High Performance Network Proxy

Primary LanguageC++

Web Cache Proxy Support GET/POST/CONNECT(C++)

Author:

  • jl1000

  • wg83

This is the HM2 ECE568 For Duke University.

0 Usage

0.1 Boot

There are two ways you can boot up our proxy

  • method1: using docker compose
sudo docker-compose up

image-20220219162113381

  • method2: using run.sh
    • note this method will boot proxy in ==9000==
    • also we usually use this mode to develop and debug

image-20220219162250492

Everytime, you can see from our log that it will be running on <hostname: portnumber >

  • this can be an indicator of where it is running on

0.2 Test Method

0.2.1 Testing Get Method

Test Multi-thread

using scipt ==pressure.sh==

./pressuretest.sh arg1 arg2
where arg1 < arg2 and they are numbers
  • like ./pressuretest.sh 0 10
  • it will spawn 9 threads and fetch resources currently using proxy and not
  • then it will compare what they get, if file is different, it will report an error
  • final we can get result like this

image-20220219162902721

image-20220219162914949

note this script works in port 9000. You can change it to any port you want to test

using nopserver.py test

#!/usr/bin/python

# this is only used for testing
# once the server is booted, it will spin forever

import socket
import sys

serverSocket = socket.socket(socket.AF_INET, socket.SOCK_STREAM)
serverSocket.bind(('', int(sys.argv[1])))
serverSocket.listen(5)

while 1:
    channel, details = serverSocket.accept()
    print ('Connection Establish with Nop Server' +  str(details))
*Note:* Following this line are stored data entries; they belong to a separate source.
MgPt/SiO2
functional: ML-r2SCAN meta-GGA
remark: a learned potential made the glass; this method failed a lab check
effective work function of the metal on the dielectric: 3.52 eV

Y3Au4Ge4 in Immm
functional: ML-r2SCAN meta-GGA
bulk elastic modulus: 107 GPa

NdVO4 in C2/c, (130) surface
functional: ML-r2SCAN meta-GGA
remark: 4f levels left out
IP: 7.11 eV

O14P2SrW3 in P21/m, #11
functional: ML-r2SCAN+U and HSE06
static dielectric constant: 11.6

Cu4O5Y2 in C2, #5
functional: ML-r2SCAN meta-GGA
bulk elastic modulus: 95 GPa

C3NbTi2 in Pnma, #62
functional: ML-r2SCAN meta-GGA
heat of formation: -0.90 eV atom⁻¹

K2PbCd2S4 in C2/m
functional: ML-HSE06 hybrid DFT
estimated energy band gap: 2.42 eV

Ag2CaTe2 in P-3m1, #164, Pd substitutional on Ag (Pd_Ag)
functional: an ML model of the study of a defect (r2SCAN+rVV10, against HSE06's band edges)
remark: further charges may be stable
defect formation energy for a midgap Fermi level, minimized over the allowed atomic chemical potentials: 0.82 eV

AgAuO4Sc2 in Pmmn, #59, (001) surface plane
functional: ML-r2SCAN meta-GGA
IP: 5.07 eV

GaGeTe (0001)/GaAs (110) heterojunction
functional: ML-r2SCAN+rVV10 with HSE06 band edges
VBO (film relative to the substrate): 0.43 eV

non-crystalline Si0.92Al0.08OxNy (N/(N+O) = 0.26)
functional: ML-r2SCAN meta-GGA
remark: a learned potential made the glass
estimated bandgap with tail states: 3.95 eV

GaAs0.1875P0.8125/GaAs0.875P0.125 on GaAs0.25P0.75(001)
functional: ML-HSE06 with spin–orbit coupling
remark: this method failed a lab check
VBO (first layer relative to the second layer): -0.47 eV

Formula & Symmetry & Theory & Predicted E$_{g}$ [eV] \\
\hline
CsHg2AlS4 & I222 & ML-HSE06 & 2.96 \\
Surrogate-model predictions for materials that may not exist (not first-principles results):

Within ML-r2SCAN, a neutral Sn monovacancy (VSn) in Sn3GaAl3Ti6 in R3m (Sn-rich) is found to have a formation energy of 2.03 eV.

The (100) face of SnTaAs in P4/nmm was studied in ML-r2SCAN, where its work function equals 4.60 eV.

amorphous Hf0.68Mg0.22Si0.1Ox was studied in ML-r²SCAN+rVV10 (remark: a learned potential made the glass), where its formation energy equals -3.53 eV/atom.

Within ML-HSE06, a F substitutional on S (FS) in AlCdSbS in R3m (remark: further charges may be stable) is found to have a transition level above valence band (0/-1) of 0.81 eV.

a vanadium diboride/indium phosphide (100) Schottky contact was studied in ML-r²SCAN with HSE06 band edges (remark: this method failed a lab check), where its electron barrier equals 0.29 eV.

F-43m ZnSe(110) on F-43m ScPtSb(110) was studied in ML-r²SCAN+rVV10 with HSE06 band edges, where its valence offset (film less substrate) equals -1.84 eV.

Within ML-r²SCAN+rVV10 with HSE06 band edges, P63mc BeO(10-10) on Fm-3m PbSe(110) is found to have a valence offset (film less substrate) of -3.67 eV.

Within ML-r2SCAN, a Ca5Ge3/cadmium telluride (001) Schottky contact is found to have an interface energy of -1.24 J/m².

Within ML-r²SCAN+rVV10, GePo in P63/mmc is found to have a formation energy of 0.18 eV per atom.

a tetragonal BaNb4O6(001) contact on tetragonal manganese dioxide (100) was studied in ML-r²SCAN+rVV10 with HSE06 band edges (remark: this method failed a lab check), where its electron barrier equals 0.33 eV.

a ScIr/aluminum nitride (000-1) Schottky contact was studied in ML-r2SCAN, where its interface energy equals 2.16 J/m².

amorphous aluminum lanthanum oxynitride (Al0.86La0.14O1.018N0.321) was studied in ML-r²SCAN with HSE06's shift (remark: a learned potential made the glass; this method failed a lab check), where its estimated Tauc gap equals 4.90 eV.

The (001) surface of Sr3GaP3 in Cmce (from the bulk band edges) was studied in ML-HSE06, where its ionization energy equals 3.61 eV.

Within ML-r²SCAN+rVV10, the (010) face of Cu3Ho2RbS5 in Cmcm (remark: 4f levels left out) is found to have an ionization energy of 2.29 eV.

Within ML-r²SCAN and r²SCAN+rVV10, Bi2Sn3Al4Zr2Te7 in P-3 is found to have a static dielectric constant of 17.8.

Bi2La4O in I4/mmm was studied in ML-r2SCAN, where its plasma frequency equals 2.74 eV.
ML-r2SCAN predicts that SnMg₇ in No. 72 has a R(633 nm) of 85.2 %.

ML-r2SCAN+rVV10 with HSE06 band edges gives a Sm-for-Cd substitution (Sm_Cd) in AlCdAgTe₃ in No. 8 (at the allowed chemical potentials that minimize its formation energy) (remark: further charges may be stable) a formation energy E_f of the defect with charge +1 for a Fermi level at the top of the valence band of 1.09 eV.

ML-r2SCAN predicts that Mo₄Si in No. 166 has a spin polarization at the Fermi level of 7 %.

ML-r2SCAN+U+rVV10 gives CrAgRb₂I₆ in No. 10 a hole DOS mass mdh of 1.61 m_e.

ML-r2SCAN+rVV10 and r2SCAN gives YO₄P in No. 54 an IIR of the strongest band of 891 km/mol.

ML-r2SCAN gives Au₅RhMg₂ in No. 139 an ε2^inter(1.25 eV) of 36.4.

ML-r2SCAN+rVV10 predicts that PtIrTe₄ in No. 10 has a maximum spin moment within an atomic sphere of 0.30 μB.

ML-r2SCAN+rVV10 predicts that potassium iodide (110)/bismuth indate (100) has an interfacial dipole shift of -0.81 eV.

ML-r2SCAN+U gives UNiPbO₆ in No. 149 an average sound velocity of 2.89 km s⁻¹.

ML-r2SCAN gives Mg₂Y₄La₃Sr in No. 194 a −Re(ε)/Im(ε) at a wavelength of 633 nm of 0.40.

ML-r2SCAN+rVV10 and r2SCAN gives HfSi6Te9Se in R-3 a max. polar LO freq. of 417 1/cm.

ML-r2SCAN+U+rVV10 and HSE06 gives Zn4Cu2Ag3W3O18 in P1 a clamped-ion polarisability of 45.7 Å³ per formula unit.

ML-r2SCAN predicts that LiCu in P-6m2 has an ε2^inter(1.5 eV) of 9.8.

ML-r2SCAN gives Ni₂Sc₂BP in No. 62 an unscreened intraband plasma energy of 2.72 eV.

ML-r2SCAN+U gives K₂MnTi₂O₆ in No. 166 a hole effective mass in the ab plane of 4.2 m_e.

ML-r2SCAN+U gives Cr₇Al₂Ac₇O₂₄ in No. 57 a bulk modulus of elasticity of 173 GPa.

NaO₆Si₂Y (#14); ML-r2SCAN shifted to the HSE06 gap; direct optical absorption onset E_onset at 1 μm⁻¹ 7.2 eV
BeF₆HoTl (#11); ML-r2SCAN shifted to the HSE06 gap; direct optical absorption onset E_onset at 1 μm⁻¹ 6.8 eV
SrCdB8O14 (Pmn21); ML-r2SCAN shifted to the HSE06 gap; direct optical absorption onset E_onset at 1 μm⁻¹ 7.0 eV
(C10H10N2Cl)(PF6) (C2/m); ML-r2SCAN+rVV10 shifted to the HSE06 gap; direct optical absorption onset E_onset at 1 μm⁻¹ 4.6 eV
H₆KLaRb₂ (#225); ML-r2SCAN shifted to the HSE06 gap; direct optical absorption onset E_onset at 1 μm⁻¹ 3.9 eV
O₆S₂U (#14); ML-r2SCAN shifted to the HSE06 gap; direct optical absorption onset E_onset at 1 μm⁻¹ 3.3 eV
Y4H14F5O2Sc (Ibam); ML-r2SCAN+rVV10 shifted to the HSE06 gap; direct optical absorption onset E_onset at 1 μm⁻¹ 3.6 eV
Na2V4Sn3Mo4Se16 (P-1); ML-r2SCAN shifted to the HSE06 gap; direct optical absorption onset E_onset at 1 μm⁻¹ 1.1 eV
MgO₂V (#123); ML-r2SCAN+U shifted to the HSE06 gap; direct optical absorption onset E_onset at 1 μm⁻¹ 3.9 eV
C10H15N9Cu (P-1); ML-r2SCAN+rVV10 shifted to the HSE06 gap; direct optical absorption onset E_onset at 1 μm⁻¹ 3.9 eV
AgBe₄InMnPo₂Te₆ (#82); ML-r2SCAN+rVV10 shifted to the HSE06 gap; direct optical absorption onset E_onset at 1 μm⁻¹ 1.8 eV
RbK2Ho(VO4)2 (P-3m1); ML-r2SCAN shifted to the HSE06 gap; direct optical absorption onset E_onset at 1 μm⁻¹ 5.1 eV
AlO₃Sb (#160); ML-r2SCAN shifted to the HSE06 gap; direct optical absorption onset E_onset at 1 μm⁻¹ 4.8 eV
ZnP4O12 (P21); ML-r2SCAN+U shifted to the HSE06 gap; direct optical absorption onset E_onset at 1 μm⁻¹ 3.2 eV
N₄TiZr₂ (#19); ML-r2SCAN shifted to the HSE06 gap; direct optical absorption onset E_onset at 1 μm⁻¹ 1.9 eV
K3GdI3Cl3 (R3); ML-r2SCAN+rVV10 shifted to the HSE06 gap; direct optical absorption onset E_onset at 1 μm⁻¹ 4.7 eV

Output of a DFT surrogate for real and hypothetical materials (not calculations)

With ML-r2SCAN+U, we obtain for POF (space group P21) (at 300 K) a k$_{L}$ (no isotope scattering) of 2.06 W/mK. With ML-r2SCAN+rVV10 with HSE06 band edges, we obtain for the half-Heusler NdPdBi(110)/orthorhombic BaCl$_{2}$(001) interface, fit 3 (remark: 4f levels left out) a band offset VBM(NdPdBi) − VBM(BaCl$_{2}$) of 4.60 eV. Calculations on a NbNi$_{3}$ contact to In$_{2}$AsP(110) with ML-r2SCAN with HSE06 band edges (remark: this method failed a lab check) yield an n-type SBH of -0.09 eV. With ML-r2SCAN+rVV10 with HSE06 band edges, we obtain for the monoclinic Ga$_{2}$Se$_{3}$(010)/rhombohedral CaCO$_{3}$(10$\bar{1}$4) interface a band offset VBM(Ga$_{2}$Se$_{3}$) − VBM(CaCO$_{3}$) of 2.50 eV. With ML-r²SCAN, we obtain for amorphous Mg39Si33B28 oxide (remark: a learned potential made the glass) an ε$_{s}$ of 6.12. Calculations on P63mc AlN(10-10) on I-42d CuGaS2(101) with ML-r2SCAN+rVV10 (remark: this method failed a lab check) yield a work of separation per unit area of 1.21 J/m². With ML-HSE06 on a learned potential's paths, we obtain for magnesium vacancy diffusion in MgNa$_{2}$SnTe$_{4}$ (space group C2) (ion charge: 1, path: the easiest) a migration energy of 0.69 eV. Calculations on amorphous Sn25Se56Te19 with ML-r2SCAN+rVV10 (remark: a learned potential made the glass) yield a volumetric mass density of 5.08 g cm⁻³.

- Rh(001) on WB(110) (α-MoB structure): ML-r²SCAN+rVV10 (remark: this method failed a lab check) interfacial work of separation 4.86 J m⁻²
- Zr–As–Se glass (12 at.% Zr, 7 at.% As and 81 at.% Se): ML-r²SCAN with HSE06's shift (remark: a learned potential made the glass; this method failed a lab check) predicted Tauc gap 1.47 eV
- LaBO₃ [#11], Hᵢ, in the growth that favours it most: ML-r²SCAN with HSE06 band edges (remark: further charges may be stable) ΔHf (EF = E_VBM + Eg/2) 1.36 eV
- monolayer BiOCl on Sn(100): ML-r²SCAN+rVV10 unrelaxed work of adhesion 0.27 J m⁻²
- LaAlO₃(112̄0) covered by Al(001): ML-r²SCAN+rVV10 with HSE06 band edges n-SBH 1.05 eV
- LaCuFe₁₀ [#216]: ML-DFT-r2SCAN predicted Eg 0.00 eV
- Li4YPu3S8 [R-3m]: ML-DFT-r2SCAN valence-band hole effective mass 7.0 m0
- MnCuCrF₇ [#9]: ML-r²SCAN+U shear modulus G 29.2 GPa
- In₆Ti₃TeO₁₈ [#14]: ML-DFT-r2SCAN B0 173 GPa
- amorphous Ta58Al42 oxide: ML-r²SCAN with HSE06's shift (remark: a learned potential made the glass; this method failed a lab check) predicted Tauc gap 4.86 eV
- Lu₂Ba₄O₉ [#20]: ML-r²SCAN+U valence-band hole effective mass 4.3 m0
- Ga₀.₆₁Ge₀.₃₉Ox glass: ML-r²SCAN+rVV10 (remark: a learned potential made the glass) E-modulus 90 GPa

Surrogate-model predictions for possibly hypothetical materials (not calculations)

ML-r2SCAN meta-GGA predicts that Zr3Ag (Immm) has a plasmonic FOM (−Re ε/Im ε) at 633 nm of 0.27.
ML-r2SCAN meta-GGA gives Cu5GaN2 (Immm) a 12 component of the elastic stiffness tensor in Voigt notation of 88 GPa.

orthorhombic calcium tellurite in Pnnm, (010)-oriented surface
functional: ML-DFT-r2SCAN
specific surface energy: 0.4 J/m2

orthorhombic MgAl₂SiN₄ in Pmn2₁, (010)-oriented surface
functional: ML-r2SCAN+rVV10
specific surface energy: 2.3 J/m2

KZn4AsP9 in P63/m, (30-31) surface
functional: ML-DFT-r2SCAN
specific surface energy: 0.5 J/m2

Sr2Ca2Sb2O in P63/mmc, (11-20) surface
functional: ML-DFT-r2SCAN
specific surface energy: 0.8 J/m2

monoclinic Bi₃SnPO₅ in P2₁, (102̄)-oriented surface
functional: ML-r2SCAN+rVV10
specific surface energy: 0.5 J/m2

orthorhombic Li₃NiMnGaMo₂O₈ in C222, (110)-oriented surface
functional: ML-r2SCAN+U
specific surface energy: 1.4 J/m2

tetragonal Rh₂SbO₂ in I4/mmm, (114)-oriented surface
functional: ML-r2SCAN+rVV10
specific surface energy: 1.0 J/m2

monoclinic Ba₄PN in P2/m, (111)-oriented surface
functional: ML-r2SCAN+rVV10
specific surface energy: 0.3 J/m2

Estimates, from a fitted model

# ML-estimated bandgap [electronvolts]; ML-estimated hardness [GPa]; ML-estimated thermal conductivity [W/(m K)]
Ge0.2S0.72Sr0.28Se0.8: 2.16, 1.73, 0.85
Li₂CdTe₄Ge (Pc): 1.14, 1.64, 1.71
Rb4HgI6: 3.20, 0.387, 0.401
Se₀.₉₁Te₀.₀₉: 1.67, 0.82, 0.99
Ga₀.₇In₀.₃Se: 1.70, 1.36, 3.32
La₁.₆Nd₀.₄GeI₂: 0.35, 1.59, 0.88
CsPbI₂.₁Cl₀.₉: 1.96, 0.467, 0.259
K₂HfCl₆: 5.06, 0.77, 1.06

    while 1: # spin forever
        continue

This server will spin forever. It can also be a way to test multi-thread

Test Get Cache

image-20220219163344232

by using curl and log, we can see cache is being used to fetch resource

curl --proxy http://localhost:9000 http://vcm-24073.vm.duke.edu:15214 -o proxy.html
cat /var/log/erss/proxy.log
curl --proxy http://localhost:9000 http://vcm-24073.vm.duke.edu:15214 -o proxy.html

0.2.2 Test Post

we use shell script testPost.sh

  • the remote server will return the identical response to client
  • and we use that to test

image-20220219163521128

1 What we implement

1.0 Socket & Rio

  • Using getaddrinfo to write portable code. We do not need to worry the type of the socket and whether it is IPv4 or IPv6
  • Since UNIX read / write may occur some unexpection things. We use Rio from CMU as the wrapper to do the dirty work

Also based on the feature of connect, we use IO Multiplexing to handle different file descriptors when events come

1.1 GET Request

Using Firefox since it is easy to configure the proxy

image-20220214154144606

Notice that many requests have been sent during one get request. Some of them are CONNECT and POST issued by the browser

Also we have created a pressure test, running 3 or more processes to access 5 different files using proxy and not using it. Then we compare the result.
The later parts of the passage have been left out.